But some special interests in Massachusetts are trying to upend the gig economy, with significant potential impacts for our region. 

 

Some experts estimate up to 20 million Americans perform gig work despite record low unemployment, and it’s not hard to understand why. Rideshare and delivery drivers are making good money, driving when they want, where they want, for however long they want, for as many different platforms as they want. Now this model is under attack by special interests who are threatened by this kind of independence. 

 

New special-interest backed legislation would eliminate the ability for drivers to be independent contractors, forcing them to become employees.
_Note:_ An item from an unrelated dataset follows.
First-principles data

Calculations on the reaction Mo(N(CH3)2)* → Mo(CH3NCH2)* + H* on Mo(321) with harmonic transition-state theory on rev-vdW-DF2 (remark: this method missed its lab check on barriers) yield a log10 of the forward rate constant in s⁻¹ (200 °C) of 9.3, a log10 of the forward rate constant in s⁻¹ (300 °C) of 9.9, a log10 of the forward rate constant in s⁻¹ (400 °C) of 10.3 and a log10 of the backward rate constant in s⁻¹ (300 °C, per site at unit coverages) of 2.7. With harmonic transition-state theory on rev-vdW-DF2, we obtain for the reaction Ru(acac)(CO)2* → Ru(acac)(CO)* + CO* on Ru(10-11) (acac: acetylacetonate) (remark: this method missed its lab check on barriers; only an estimate, as no saddle converged) a log10 of the forward rate constant in s⁻¹ (200 °C) of 12.3, a log10 of the forward rate constant in s⁻¹ (300 °C) of 12.4, a log10 of the forward rate constant in s⁻¹ (400 °C) of 12.5 and a log10 of the backward rate constant in s⁻¹ (300 °C, per site at unit coverages) of 8.4.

As any business owner can tell you, if you have employees, you need to know where, when, and for how long they are working.

 

Forcing drivers to give up their independence would no doubt lead to exactly the schedules, shifts, and locations that they currently avoid. Some of the proposals go even further, requiring drivers to obtain operating permits in individual towns (potentially leading to different licenses for Attleboro and North Attleborough for example).

 

At a business forum hosted recently by the United Regional Chamber of Commerce, two rideshare drivers explained why independence is vital to each of them.

 

One was a single mother who needed to balance work with childcare; the other had health issues that kept him from working a scheduled job. Both are hard workers growing their income through gig work.

 

Their experience is representative of the many rideshare drivers I have met as a passenger, who are quick to tell me how long they’ve been driving and what they like about it. These drivers do not want to be employees. 

 

The threat to the gig economy concerns all of us.

 

As a regular rideshare passenger, I worry that I won’t be able to get a ride outside of Boston, or that fees will skyrocket.

 

Restaurants in our area worry that delivery costs will increase more, even as they are grappling with higher food prices. Some local entrepreneurs who drive part-time to pay the bills worry that this option will no longer be available unless they want to drive to Logan Airport every day. 

 

Our broader economy could suffer as well.

 

An independent analysis in 2022 found that rideshare and delivery platforms generate $8.3 billion in annual economy activity as well as $503 million in state and local tax revenue. Losing any portion of that economic boost would have detrimental impacts on our local economy. 

 

The gig economy is here to stay, unless special interests make it so burdensome that nobody can afford to drive or ride anymore. Special interests are trying to fix a problem that doesn’t exist, and force drivers into a situation they do not want. It’s time for legislators to say no to special interests and stand up for the gig economy.